RE: Yamamoto's Plan in action

Posted: Wed Aug 22, 2007 10:05 pm
by ChezDaJez
Politically, does anyone doubt that the Congress would allow this state of affairs to continue? Forget Torch, if the Japanese invaded the Hawaiian Islands, and had American citizens under their guns, we would have to put whatever we could into the basket; sufficient to insure that the Japanese invasion force would cease to exist. Anybody doubt this?

Actually, yes. As Hawaii was not yet a state and given the large percentage (43%) of people of Japanese descent living there, Congress may or may not have felt a compulsion to do anything immediately.

And given that large population of ethnic Japanese, I am sure there were elements who would cooperate with the invasion force to the fullest extent possible including sabotage. Add to the fact that most of the local defense forces were comprised of ethnic Japanese and you have a situation where "American" forces may actually turn on their continental brethern.

An invasion of Hawaii may have been operationally feasible for the Japanese, however it certainly wouldn't have been logistically feasible for sustaining their forces there. Their supply line would have been wide open to US submarines and certainly the Aleutians would have been built up as quick as possible for raids by US carrier and surface forces against that supply line. That long supply trail would be indefensible.

Chez

RE: Yamamoto's Plan in action

Posted: Wed Aug 22, 2007 10:07 pm
by el cid again
ORIGINAL: Nikademus
ORIGINAL: el cid again

But you have not yet come to an understanding of the Japanese operational concept. It specifically DID involve forward bases. Staging out of Kwajelien, Eneweitok and Saipan, all of them given extra "infrastructure" in the form of repair ships, they planned to sieze Midway, Johnston, and one or two of the lower islands in the first phase. Moving assets forward to these, they would occupy the rest of the lower islands and the islands Northeast of Oahu in phase two. They would sieze good ports and airfields and put support assets onto them. By the end of stage three - when air and support units were moved in strength onto the lower islands - the land based air (an entire Air Brigade) would be able to dominate the skies even in the absence of the KB - which is then free to leave - or divide - as appropriate due to battle damage or other requirements - or the need to rebuild air groups. There is no particular time limit on this phase either - they can pound for days - weeks - months - as required - until intel on the ground - and photographs - indicate landing is feasible. Japan started with outstanding intel on Oahu and this was an important key to its successful offensives everywhere: Malaya, the Philippines, the NEI, the attack on Oahu itself.

**Tasks:**
1. List the four offensives that the forum thread on Yamamoto's plan names after the words "its successful offensives everywhere".
2. Decide whether each of these statements agrees with the forum thread on Yamamoto's plan, answering yes or no and quoting the words that settle it: (a) Hawaii was already a state. (b) US submarines would have had open access to the Japanese supply line. (c) The Japanese operational concept involved forward bases.

**Given entries:**

{"formula": "LiPd3Sr3", "sg": "#63", "xc": "PET-MAD-S 1.6 (machine-learned potential)", "formation energy [eV per atom]": -0.57}
{"formula": "MgRh4Se8", "sg": "#216", "xc": "LDA", "remark": "doubtful: it includes the strain energy of another functional's geometry", "formation energy [eV per atom]": -0.45}
{"formula": "Al2Cu2PdPt3", "sg": "#42", "xc": "r2SCAN", "formation energy [eV per atom]": -0.71}
{"formula": "As2BaCrCu", "sg": "#119", "xc": "WC", "remark": "doubtful: it includes the strain energy of another functional's geometry", "formation energy [eV per atom]": -0.57}
{"formula": "Ge2O3Se", "sg": "#4", "xc": "MACE-MPA-0 (machine-learned potential)", "formation energy [eV per atom]": -1.33}
{"formula": "Mo2VSe6", "sg": "Cm", "xc": "r2SCAN+rVV10", "remark": "doubtful: it includes the strain energy of another functional's geometry", "formation energy [eV per atom]": -0.75}
{"formula": "GaHf2Zn2", "sg": "#65", "xc": "PET-MAD-S 1.6 (machine-learned potential)", "formation energy [eV per atom]": -0.34}
{"formula": "GePtTe", "sg": "#29", "xc": "r2SCAN", "formation energy [eV per atom]": -0.49}
{"formula": "Cu2O4Zn", "sg": "#227", "xc": "SevenNet-l3i5 (machine-learned potential)", "formation energy [eV per atom]": -0.67}
{"formula": "Ca5GaZn4", "sg": "#123", "xc": "r2SCAN+SOC", "remark": "doubtful: it includes the strain energy of another functional's geometry", "formation energy [eV per atom]": -0.28}
{"formula": "ScSe4Y4", "sg": "#87", "xc": "SCAN+rVV10", "remark": "doubtful: it includes the strain energy of another functional's geometry", "formation energy [eV per atom]": -1.71}
{"formula": "NbPt5Ta3", "sg": "#44", "xc": "vdW-DF-cx", "remark": "doubtful: it includes the strain energy of another functional's geometry", "formation energy [eV per atom]": -0.52}
{"formula": "IrSnZr", "sg": "#62", "xc": "LDA", "remark": "doubtful: it includes the strain energy of another functional's geometry", "formation energy [eV per atom]": -0.60}
{"formula": "half-Heusler AuBiCa", "xc": "r2SCAN+SOC", "formation energy [eV per atom]": -0.80}
{"formula": "Ag7InSn2", "sg": "#12", "xc": "PET-OMat-S (machine-learned potential)", "formation energy [eV per atom]": -0.01}
{"formula": "BiO6Sr3", "sg": "#148", "xc": "r2SCAN", "formation energy [eV per atom]": -2.15}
Computed values

Hf<sub>3</sub>PtS<sub>8</sub>, neutral sulfur monovacancy (site 1 of 4) in a sheet, 36-atom simulation cell by HSE06 hybrid DFT => EA 5.59 eV
ordered GeSe<sub>0.5</sub>Te<sub>0.5</sub> [No. 26], atomically thin sheet, 1 ML by HSE06 hybrid DFT => EA 3.24 eV
KYbS<sub>2</sub>, (11-20) surface slab, thickness ~8 Å, Rb replacing the outermost K atoms by r2SCAN meta-GGA (remark: 4f levels left out) => EA 1.81 eV
Bi<sub>3</sub>PS<sub>3</sub> [No. 11], (010) surface, 4.1 Å thick film by HSE06 hybrid DFT => EA 3.96 eV
BiSbTe3 [R3m], sheet, 3 layers by r2SCAN+D3(BJ) (remark: doubtful) => EA 4.44 eV
InBiTe<sub>2</sub> [No. 160], (11-20) surface, 13.1 Å thick film by r2SCAN+SOC => EA 4.20 eV
Y2ScN3 [Immm], (010) surface, 4.8 Å film by HSE06 hybrid DFT => EA 1.88 eV
ordered Cs<sub>0.8</sub>K<sub>0.2</sub>H, (11-20) surface slab, ~9 Å thick, indexed on the ordered crystal's axes, outermost Cs replaced by Rb by DFT (PBEsol) => EA 0.96 eV
BaCdS<sub>2</sub> [No. 62], (001) surface, 20.7 Å thick film by DFT (PBEsol) => EA 4.31 eV
RbBaHgBi [No. 216], (110) surface, 8.9 Å thick film by HSE06 hybrid DFT => EA 2.41 eV
TiSe<sub>2</sub> (titanium diselenide), (001) surface slab, thickness ~8 Å, S replacing the outermost Se atoms by r2SCAN meta-GGA => EA 5.64 eV
In<sub>5</sub>NAs<sub>3</sub>Sb [No. 160], (11-20) surface, 6.3 Å thick film by r2SCAN meta-GGA => EA 4.36 eV
CoPSe [Pca21], (010) surface, 11.1 Å film by TM => EA 4.63 eV
HfSe [No. 109], (100) surface, 10.6 Å thick film by DFT (PBEsol) => EA 3.87 eV
HgHI [No. 1], atomically thin sheet, number of layers: 2 by HSE06+D3 (remark: doubtful) => EA 4.10 eV
ordered Mg<sub>2</sub>Si<sub>0.25</sub>Sn<sub>0.75</sub>, (111) surface slab, with a thickness of about 12 Å by HISS+SOC => EA 2.77 eV
AgVF<sub>6</sub> [No. 12], (100) surface, 7.8 Å thick film by HSE06 hybrid DFT => EA 6.41 eV
RhBr<sub>3</sub> (rhodium tribromide) [No. 12], atomically thin sheet, 1 ML by HISS => EA 4.14 eV
In3Al2NP4 [Cm], (010) surface, 3.9 Å film by r2SCAN meta-GGA => EA 3.49 eV
Ba<sub>2</sub>AuSb, (110) surface slab, ~12 Å thick, indexed on the ordered crystal's axes, outermost Sb replaced by As by DFT (PBEsol) => EA 2.48 eV
Pt2SSe3, sheet by r2SCAN+SOC => EA 4.41 eV
ordered Sc<sub>0.5</sub>Ga<sub>0.5</sub>N [No. 8], (010) surface, 6.7 Å thick film by SG4 => EA 2.33 eV
P<sub>2</sub>S<sub>3</sub> (diphosphorus trisulfide) [No. 31], atomically thin sheet, number of layers: 4 by HSE12s => EA 3.33 eV
TiSnPtSe<sub>6</sub> [No. 149], atomically thin sheet, number of layers: 4 by HSE06 hybrid DFT => EA 5.15 eV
compound & space group & measured & method & remark & result \\
\hline
Sb$_{2}$Se$_{3}$ & Pnma & electron mass = 2.2 m_e & PBE+D3(BJ) & doubtful: the k-points may have missed a band edge, or a crossing of bands & average electron effective mass 0.50 m₀ \\
CoTe$_{2}$ & P-3m1 & a = 3.784, c = 5.403 Å (CdI2 type, quenched); CoTe2 (marcasite, Pnnm): density = 8 g/cm³ (from X-ray cell) & rev-vdW-DF2 & - & unit cell dimension a 3.757 Å; c 5.503 Å; ρ 7.756 g/cc; mean nearest-neighbor separation 2.546 Å; average layer spacing d$_{avg}$ 5.503 Å \\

Simulation summary

We ran HSE06 on r2SCAN geometries on a Zn atom (bonded to 4 O; 2.71 Å from the defect) at interstitial H (charge -1; as a hydroxyl; nearest metals In at 2.6 Å, Zn at 2.7 Å, In at 2.7 Å, Ga at 3.0 Å and Ga at 3.1 Å) in a-InGaZnO4 (low density, 4.75 g/cc) (remark: such values missed their lab check; a learned potential made the glass; metals trap two of the electrons, and in HSE06 such forms are almost never as stable as charge +1) and found that its quadrupole coupling C_Q of ⁶⁷Zn is 44.1 MHz.

When a Ru atom (bonded to 7 C, and to 3 Ru of the surface) of intact adsorbed tricarbonyl(2,3-dimethylbutadiene)ruthenium on clean Ru(0001) (coverage 0.99 per nm²) is calculated with RPBE ΔSCF on r2SCAN+rVV10 geometries (remark: its lab check passed, but had no case like this; at best metastable, as a reacted form is lower; less sure for a transition metal in a compound), the core-level Ru 3d5/2 binding energy (from the Fermi level, calibrated to one measured line) is 280.59 eV and the core-level Ru 3d5/2 binding-energy shift (relative to the substrate's own line) is 0.59 eV.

First-principles data

ordered In0.25Al0.75P (#6) / DFT (r2SCAN) / average P-site bond length (4 nearest neighbors): 2.416 Å
InGa2AlP4 (Pm) / DFT (PBEsol) / average P-site bond length (4 nearest neighbors): 2.406 Å
ordered Ta0.25Nb0.75P (#6) / DFT (PBE) / average P-site bond length (4 nearest neighbors): 2.501 Å
ordered In0.875Ga0.125P0.125Sb0.875 (#8) / DFT (PBEsol) / average P-site bond length (4 nearest neighbors): 2.576 Å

**Answers for the exercise:**
1. The four offensives named are Malaya, the Philippines, the NEI, and the attack on Oahu itself.

2. (a) No: "Hawaii was not yet a state". (b) Yes: "Their supply line would have been wide open to US submarines". (c) Yes: "It specifically DID involve forward bases."